New Zealand R&D Tax Incentive
Offers New Zealand businesses tax credits for qualifying innovation activity and reduced project cost.
The New Zealand R&D Tax Incentive (RDTI) is a statutory tax credit administered jointly by Inland Revenue (IRD) and the Ministry of Business, Innovation and Employment (MBIE), providing eligible businesses with a 15% tax credit on qualifying research and development expenditure incurred in New Zealand. The program is not a competitive grant; it is a continuously open, income-year-based incentive claimed through the normal income tax return process. Eligible expenditure must meet a minimum threshold of NZD $50,000 per income year, with a maximum claimable base of NZD $120,000,000 per income year — producing a maximum annual credit of NZD $18,000,000 per entity. R&D activities must seek to resolve scientific or technological uncertainty using a systematic approach. The scheme is sector-agnostic, applying to any industry conducting qualifying R&D on New Zealand soil.
Eligible entities are New Zealand-based businesses — for-profit companies, with universities and approved research providers also able to participate — that conduct R&D activities within the country. Businesses must register with Inland Revenue via the myIR portal and submit either a General Approval (GA) application or, for larger established R&D performers, a Criteria and Methodologies (CAM) approval, each with deadlines tied to the entity's balance date. For the standard March 31 balance date, the 2026/27 income year GA application is due June 30, 2027. Loss-making R&D performers may be eligible for a refundable credit under specific refundability provisions. Callaghan Innovation historically provided customer-facing support; this function has transferred to MBIE.

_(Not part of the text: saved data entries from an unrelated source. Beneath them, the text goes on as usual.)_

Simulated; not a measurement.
{"series": "Thermal ALD on tetragonal MoSi₂(112) with SiH4", "what_changes": "the metal's precursor", "about": "These values are gathered from the members' own records, and the series may have further members that aren't given here. A pair of members is compared in the methods that have both. The methods disagree on it if two put it in opposite orders, each by more than any stated margin, and it's otherwise too close to tell if one is within that margin. Signs are counted likewise. A percentage is null where the mean size is within the margin. Agreement between methods doesn't show that they're right.", "quantities": [{"quantity": "the lowest temperature at which the film grows, limited or not, in K", "methods_and_checks": ["Our own mean-field simulations of thermal ALD on one face of the film, every 25 °C from 50 to 650 °C, with rate constants from plane-wave DFT: rev-vdW-DF2's structures and vibrations, and each functional's single points. Doses are 10 Pa of the precursor for 2 s and 100 Pa of each co-reactant for 10 s. optB88-vdW is close kin to rev-vdW-DF2, and RPBE has no dispersion, which can give a molecule a false barrier to landing. The model has only the film's own surface and buries free carbon only where a quantity says so, so it can miss the decomposition that ends a real window. It assumes that by-products never return, so that an uphill cycle can run, that a dose of Si or B limits itself, and that just one layer of a compound film can react in a cycle, and mixes freely. It also assumes that H and a co-reactant's own species don't crowd the precursor's, though in DFT's layers they do. Many windows rest on that, so a note gives rev-vdW-DF2's value with shared crowding where it differs. Each cycle has its own list of steps, whose choice can change a carbon-bearing precursor's growth hundreds of times, and decide whether there is any. A full layer can jam, since a step's products need their whole size in it, which can give a false lack of growth. Growth can be very sensitive to those sizes: making one residue 7% smaller cut one cycle's a hundredfold, and giving fragments that differ only in H their own sizes, in place of one, moved some onsets by over 200 K, in several functionals alike. Growth counts as the film's where it's near its composition, the precursor doesn't go on depositing with its residues, and no one foreign solid stays favoured, with over one atom a nm² of its foreign elements on the face, through all the doses (in unlimited growth, the 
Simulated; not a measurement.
{"formula": "PdCrO4", "space_group": "I4_1md", "property": "Bader charges", "method": {"name": "r²SCAN, with Bader's analysis of the density", "program": "our DFT code", "known_error": "In our tests on over 100 crystals, our DFT code's and VASP's mean charges of an element differed by 0.01 e in the median, and by about 0.3 e at most, in perchlorates, where our DFT code's match a calculation with all the electrons."}, "notes": ["Sites are numbered by element in the order of the structure's list, and are given only where an element's atoms differ by 0.05 e or more.", "A Bader charge is not an oxidation state: in a salt it's usually smaller, and in an alloy it also counts how the atoms share the space.", "Our own script averages the atoms' charges, and gives any maximum of the density on a bond between two like atoms of a non-metal or metalloid to those atoms.", "Electrons between the atoms, as in an electride, count as an atom's unless the density has a maximum there.", "The remaining notes are on the crystal's structure and ground state.", "Without a U, r²SCAN can turn an insulating oxide or halide with moments into a metal.", "r²SCAN can give a metal moments that are too large, or that the real one lacks, and can choose the wrong order."], "caution": "The crystal's structure or ground state is in some doubt; see the notes after the results.", "values": {"mean_charges_e": {"Pd": 1.61, "Cr": 2.09, "O": -0.92}, "charges_of_unlike_sites_e": {"O1": -0.96, "O2": -0.89}, "mean_basin_volumes_Å3": {"Pd": 10.6, "Cr": 6.8, "O": 10.6}}, "structure": {"cell": {"a": 6.316, "c": 6.012}, "sites": [["Pd", "4a", 0, 0, 0], ["Cr", "4a", 0, 0, 0.4937], ["O", "8b", 0, 0.3005, 0.5061], ["O", "8b", 0, 0.3096, 0.9893]], "relaxed_in": "r²SCAN", "starting_structure": "a calculated one from the Alexandria database"}, "ground_state": {"method": "r²SCAN", "program": "our DFT code", "energy_above_hull_meV_per_atom": 33, "magnetic_order": "ferromagnetic"}, "notes_on_the_results": {"notes": ["The remaining notes are on the crystal's structure and ground state.", "Another structure of this formula, one built by analogy with a form of NiCrO₄, in space group Cmcm, lies 11 meV per atom below the crystal."]}, "run_times": {"this_property": ["Our DFT code, r²SCAN single point with Bader charges (12 atoms, 768 k-points, spin-polarised): 31 s on 16 vCPUs (AMD EPYC)."]}}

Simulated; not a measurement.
{"stack_from_the_bottom_up": "Mo(110) | W(110), with about 50% of the two first planes' atoms exchanged", "subject": "The electrical resistance and the adhesion of a join of two conductors whose first planes are mixed, as at the floor of a via in a chip's wiring.", "series": ["Joins of Mo(110) and W(110) (what changes is the share of the two first planes' atoms that have changed places)"], "method": {"structure": "Plane-wave PAW r²SCAN in our DFT code, at 0 K, with a smooth cutoff centred on 450 eV and no spin–orbit coupling. The slab has 80 atoms and 56 Å², with vacuum beyond it and a dipole correction. Its crystals share one plane lattice, at which each bulk was relaxed along the normal. Each lead's outer planes keep that bulk's spacing, and the upper ones move as one block. The rest was relaxed with 16 k-points in the plane and 0.2 eV of Gaussian smearing, without spin.", "search": "The learned potentials PET-MAD-XS and PET-MAD proposed forms, in 360 relaxations and short anneals. Those varied each crystal's translation and twin, and the number of each lead's atoms at its face (by whole formula units), which come from or go to its bulk. 2 of 2 independent searches ended within 0.01 J/m² of PET-MAD's lowest. r²SCAN relaxed 1 form, and in the lowest 4 pairs of atoms were exchanged at random between the two first planes, of 8 and 8 atoms. That was done three times, and the lowest after relaxation is given. The mixing is imposed, and needn't be stable. The faces, their orientation and the repeat were chosen.", "resistance": "Landauer transmission at zero bias between two semi-infinite perfect crystals, from plane-wave PAW DFT in our DFT code, in r²SCAN, PBEsol, LAK (the meta-GGA of Lebeda, Aschebrock and Kümmel) and PBEsol+SOC (with spin–orbit coupling), all on one structure. The junction's potential comes from a slab of 160 atoms, with about 15 Å or more of each crystal, k-points that span 38 Å or more, a Gaussian smearing of 0.1 eV and no search for lower electronic states. Each crystal's potential comes from a bulk run of its own. The plane waves fade out smoothly around 450 eV in r²SCAN, 330 eV in PBEsol, 570 eV in LAK and 330 eV in PBEsol+SOC. The conductance per area, G, is averaged over the electrons' energies at 300 K, with the atoms at rest, and is summed over 2,141 inequivalent k-points in r²SCAN, which the program refined. With G₁ and G₂ the perfect crystals' ballistic conductances, the specific resistance is 1/G − (1/G₁ + 1/G₂)/2, a formula that takes the arriving electrons' directions to be randomised. 1 fΩ m² is 10⁻¹⁵ Ω m².", "adhesion": "The work of adhesion parts two materials. A bare lead is left with a perfect, pure face, for which any atoms come from or go to its bulk. So it includes the energy of unmixing. Each half keeps the stack's plane lattice, and was shaken and relaxed by r²SCAN, with no search for reconstructions. The energies are single points with 32 k-points and 0.15 eV of smearing, extrapolated to none, each with a search for lower electronic states, which tries other magnetic orders in r²SCAN only. PBEsol and RPBE use r²SCAN's structures, scaled evenly to their own mean volume of the two leads."}, "checks_and_errors": {"resistance": "This method missed its lab check. On sharp joins of 27 pairs of elemental metals, the main method differed from the resistances measured in cold, mostly sputtered multilayers by a factor of 1.8 on average, with 16 too high, and several off by over threefold. A magnet counted by a quarter of the sum of its two spins' resistances. Without the 4 pairs that mix most in those samples the mean factor was 1.6. Where two pairs' measurements differ by over 75%, it ordered them rightly 83% of the time. Through a layer of h-BN it was many orders of magnitude under the one measurement, whose transferred sheet may not have been in clean contact. We found no usable measurement for a conducting liner, a residue or a compound's join. As a second code, SIESTA with TBtrans repeated 43 of our smaller junctions in PBEsol, on the same structures and by the same formula. Of those, 26 had a liner or residue, and 36 were drawn at random. It hadn't finished 13 more. Our DFT code's whole resistance differed from SIESTA's by a median 1.9%, and by at most 12%.", "adhesion": "Works of adhesion missed our lab check, on 12 similar pairs, nearly all with Cu. Clean cells at 0 K differed from the measurements, most of which were made hot, by 99% of their size on average (10 too high).", "our_tests_of_these_stacks": "In 12 stacks, longer leads with refined k-points moved the resistance by under 4%, but by 9% through graphene. In eight, denser k-points moved the work by under 1%. In 27 stacks without CoSi, slabs with more k-points and Fermi–Dirac occupations at 300 K changed the resistance by a median 0.5%, and by at most 7% (in Cu | NiSi2). With CoSi leads the occupations changed it by up to 34%, so stacks with that semimetal have those. The other samples show how much the arrangement matters.", "limits": "Each arrangement is one small periodic patch. A small repeat has no widely spaced misfit dislocations, and fixes the crystals' orientation and strain."}, "layers_in_r²SCAN": {"lower Mo": {"crystal": "bcc", "surface_cells": 8, "principal_strains_in_the_plane_percent": [0.3, 0.3], "strain_along_the_normal_percent": -0.3}, "upper W": {"crystal": "bcc", "surface_cells": 8, "principal_strains_in_the_plane_percent": [-0.3, -0.3], "strain_along_the_normal_percent": 0.2, "least_angle_between_its_closest_rows_and_those_of_the_crystal_below_deg": 0}, "atoms_added_to_the_lower_and_the_upper_lead's_perfect_face": [0, 0]}, "resistance": {"by_method": {"r²SCAN": {"specific_resistance_fOhm_m2": 0.278, "conductance_per_fOhm_m2": 0.7513, "perfect_crystal's_ballistic_conductance_per_fOhm_m2": {"lower Mo": 1.15, "upper W": 0.807}, "percent_of_channels_reflected": {"lower Mo": 34.9, "upper W": 6.96}, "percent_that_must_reflect_for_want_of_a_channel_at_the_same_wavevector_of_this_cell": {"lower Mo": 31.0, "upper W": 1.0}, "program's_estimate_of_the_k_sum's_error_in_the_conductance_percent": 0.5}, "PBEsol": {"specific_resistance_fOhm_m2": 0.247, "conductance_per_fOhm_m2": 0.8094, "perfect_crystal's_ballistic_conductance_per_fOhm_m2": {"lower Mo": 1.18, "upper W": 0.883}, "percent_of_channels_reflected": {"lower Mo": 31.6, "upper W": 8.37}, "percent_that_must_reflect_for_want_of_a_channel_at_the_same_wavevector_of_this_cell": {"lower Mo": 28.0, "upper W": 4.0}, "change_in_the_resistance_on_every_other_k_point_percent": -3.6}, "LAK": {"specific_resistance_fOhm_m2": 0.383, "conductance_per_fOhm_m2": 0.6471, "perfect_crystal's_ballistic_conductance_per_fOhm_m2": {"lower Mo": 1.11, "upper W": 0.704}, "percent_of_channels_reflected": {"lower Mo": 41.6, "upper W": 8.04}, "percent_that_must_reflect_for_want_of_a_channel_at_the_same_wavevector_of_this_cell": {"lower Mo": 37.0, "upper W": 1.0}, "program's_estimate_of_the_k_sum's_error_in_the_conductance_percent": 0.5}, "PBEsol+SOC": {"specific_resistance_fOhm_m2": 0.326, "conductance_per_fOhm_m2": 0.7042, "perfect_crystal's_ballistic_conductance_per_fOhm_m2": {"lower Mo": 1.17, "upper W": 0.752}, "percent_of_channels_reflected": {"lower Mo": 39.6, "upper W": 6.33}, "percent_that_must_reflect_for_want_of_a_channel_at_the_same_wavevector_of_this_cell": {"lower Mo": 36.0, "upper W": 1.0}, "change_in_the_resistance_on_every_other_k_point_percent": 0.6}}, "range_across_methods_as_percent_of_their_mean": 44.3, "what_it_adds_to_a_via_of_10_by_10_nm_in_r²SCAN_ohm": 2.78, "specific_resistance_if_the_join_scattered_every_electron_at_random_from_r²SCAN's_leads_fOhm_m2": 1.05}, "adhesion": {"lower Mo | upper W": {"work_of_adhesion_J_m2": {"r²SCAN": 6.6, "PBEsol": 6.75, "RPBE": 5.78}, "work_functions_of_the_parted_faces_in_r²SCAN_eV": {"lower half": 4.5, "upper half": 4.86}}}, "other_samples": [{"r²SCAN_energy_over_the_given_form_J_m2": 0.003, "r²SCAN_specific_resistance_fOhm_m2": 0.277}, {"r²SCAN_energy_over_the_given_form_J_m2": 0.004, "r²SCAN_specific_resistance_fOhm_m2": 0.277}], "with_copper_for_comparison": {"Cu(111) | Mo(110)": {"specific_resistance_fOhm_m2": {"r²SCAN": 1.46, "PBEsol": 1.39, "LAK": 1.53}, "work_of_adhesion_J_m2": {"r²SCAN": 3.58, "PBEsol": 3.82, "RPBE": 2.85}}, "Cu(111) | W(110)": {"specific_resistance_fOhm_m2": {"r²SCAN": 3.02, "PBEsol": 2.52, "LAK": 4.1, "PBEsol+SOC": 2.96}, "work_of_adhesion_J_m2": {"r²SCAN": 3.84, "PBEsol": 4.06, "RPBE": 3.1}}}, "bonds_and_charges_in_r²SCAN": {"lower Mo | upper W": {"pairs_of_the_two_materials": {"Mo-W": {"shortest_A": 2.73, "within_3.48_A": {"per_nm2": 127.5, "mean_A": 2.9}}}, "atoms_at_the_interface": {"lower Mo": {"Mo": {"atoms": 8, "mean_bader_charge_e": 0.08}}, "upper W": {"W": {"atoms": 8, "mean_bader_charge_e": -0.08}}}}, "the leads' deeper relaxed planes": {"lower Mo": {"Mo": {"atoms": 16, "mean_bader_charge_e": 0.02}}, "upper W": {"W": {"atoms": 16, "mean_bader_charge_e": -0.01}}}, "net_bader_charge_e_per_nm2": {"lower Mo": 1.5, "upper W": -1.5}}, "structure": {"about": "The relaxed slab. Its first 16 atoms and its next 16 are perfect crystal, which the lower and the upper lead continue.", "cell_A": [[6.3198, 0.0, 0.0], [0.0, 8.9375, 0.0], [0.0, 0.0, 34.0]], "atoms_A": [["Mo", 0.0, 0.0, 8.722], ["Mo", 1.58, 2.234, 8.722], ["Mo", 3.16, 4.469, 8.722], ["Mo", 4.74, 6.703, 8.722], ["Mo", 1.58, 6.703, 8.722], ["Mo", 3.16, 0.0, 8.722], ["Mo", 4.74, 2.234, 8.722], ["Mo", 0.0, 4.469, 8.722], ["Mo", 1.58, 0.0, 6.5], ["Mo", 3.16, 2.234, 6.5], ["Mo", 4.74, 4.469, 6.5], ["Mo", 0.0, 6.703, 6.5], ["Mo", 3.16, 6.703, 6.5], ["Mo", 4.74, 0.0, 6.5], ["Mo", 0.0, 2.234, 6.5], ["Mo", 1.58, 4.469, 6.5], ["W", 0.001, 6.703, 24.365], ["W", 1.581, 0.0, 24.365], ["W", 3.161, 2.235, 24.365], ["W", 4.741, 4.469, 24.365], ["W", 1.581, 4.469, 24.365], ["W", 3.161, 6.703, 24.365], ["W", 4.741, 0.0, 24.365], ["W", 0.001, 2.235, 24.365], ["W", 4.741, 6.703, 26.611], ["W", 0.001, 0.0, 26.611], ["W", 1.581, 2.235, 26.611], ["W", 3.161, 4.469, 26.611], ["W", 0.001, 4.469, 26.611], ["W", 1.581, 6.703, 26.611], ["W", 3.161, 0.0, 26.611], ["W", 4.741, 2.235, 26.611], ["Mo", 3.161, 0.001, 17.632], ["Mo", 4.742, 2.233, 17.633], ["Mo", 4.743, 4.468, 15.4], ["Mo", 0.001, 6.702, 15.4], ["Mo", 1.58, 2.233, 17.633], ["Mo", 0.001, 0.001, 17.637], ["Mo", 0.001, 2.235, 15.403], ["Mo", 1.578, 4.468, 15.4], ["Mo", 3.16, 0.0, 13.176], ["Mo", 4.741, 2.235, 13.175], ["Mo", 0.0, 4.469, 13.17], ["Mo", 1.58, 6.702, 13.171], ["Mo", 4.741, 6.702, 13.171], ["Mo", 0.0, -0.001, 13.17], ["Mo", 1.58, 2.235, 13.175], ["Mo", 3.16, 4.469, 13.175], ["Mo", 4.74, 0.0, 10.944], ["Mo", 0.0, 2.234, 10.945], ["Mo", 1.58, 4.468, 10.947], ["Mo", 3.16, 6.704, 10.946], ["Mo", 0.0, 6.704, 10.943], ["Mo", 1.58, 0.0, 10.944], ["Mo", 3.16, 2.234, 10.948], ["Mo", 4.74, 4.468, 10.947], ["W", 4.742, 6.705, 17.632], ["W", 4.743, 0.0, 15.403], ["W", 3.161, 6.7, 15.4], ["W", 3.161, 4.466, 17.627], ["W", 0.001, 4.466, 17.632], ["W", 1.579, 6.705, 17.632], ["W", 1.578, 0.0, 15.403], ["W", 3.161, 2.237, 15.404], ["W", 3.161, 6.703, 19.876], ["W", 4.741, 0.0, 19.874], ["W", 0.001, 2.234, 19.874], ["W", 1.581, 4.469, 19.875], ["W", 4.741, 4.469, 19.875], ["W", 0.001, 6.703, 19.878], ["W", 1.581, 0.0, 19.874], ["W", 3.161, 2.234, 19.872], ["W", 1.581, 6.703, 22.118], ["W", 3.161, 0.0, 22.116], ["W", 4.741, 2.235, 22.115], ["W", 0.001, 4.469, 22.117], ["W", 3.161, 4.469, 22.117], ["W", 4.741, 6.703, 22.118], ["W", 0.001, 0.0, 22.116], ["W", 1.581, 2.235, 22.115]]}, "run_times": ["r²SCAN relaxation of a bulk crystal, in our DFT code, 2 runs (1 atoms): 4 to 5 s each on 8 vCPUs (AMD EPYC).", "r²SCAN relaxation of the bulk crystals on their common plane lattice, in our DFT code (1 atoms): 20 s on 16 vCPUs (AMD EPYC).", "search for the stack's forms with the learned potentials PET-MAD-XS and PET-MAD, 2 runs (80 atoms): 219 to 291 s each on 16 vCPUs (AMD EPYC, Intel Xeon).", "r²SCAN relaxation of the stack, in our DFT code, 4 runs (80 atoms): 14 to 18 s each on one H200.", "r²SCAN single point, in our DFT code, 5 runs (40 to 80 atoms): 23 to 39 s each on one H200.", "r²SCAN relaxation of one of the parted halves, in our DFT code, 2 runs (40 atoms): 8 to 11 s each on one H200.", "PBEsol relaxation of a bulk crystal, in our DFT code, 2 runs (1 atoms): 4 to 6 s each on 8 vCPUs (AMD EPYC).", "PBEsol single point, in our DFT code, 3 runs (40 to 80 atoms): 15 to 22 s each on one H200.", "RPBE relaxation of a bulk crystal, in our DFT code, 2 runs (1 atoms): 5 to 6 s each on 8 vCPUs (AMD EPYC).", "RPBE single point, in our DFT code, 3 runs (40 to 80 atoms): 19 to 25 s each on one H200.", "r²SCAN transmission in our DFT code, 4 runs (160 atoms): 84 to 699 s each on one H200.", "PBEsol transmission in our DFT code (160 atoms): 81 s on one H200.", "LAK transmission in our DFT code, 2 runs (160 atoms): 101 to 628 s each on one H200.", "PBEsol+SOC transmission in our DFT code (160 atoms): 390 s on one H200."]}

The RDTI rewards systematic, documented R&D investment rather than a single transformational project pitch. Applicants must maintain detailed records of qualifying activities and expenditure. The credit stacks with other permitted support but interacts with contractor and approved research provider rules that affect both eligibility and credit quantum. Organizations new to the scheme should begin with a GA application, engage MBIE guidance early, and ensure internal R&D expenditure classification aligns with IRD's statutory definitions before the relevant income-year deadline.
Provides a 15% tax credit on eligible R&D expenditure between NZD $50,000 and $120,000,000 per income year to New Zealand businesses conducting systematic research and development.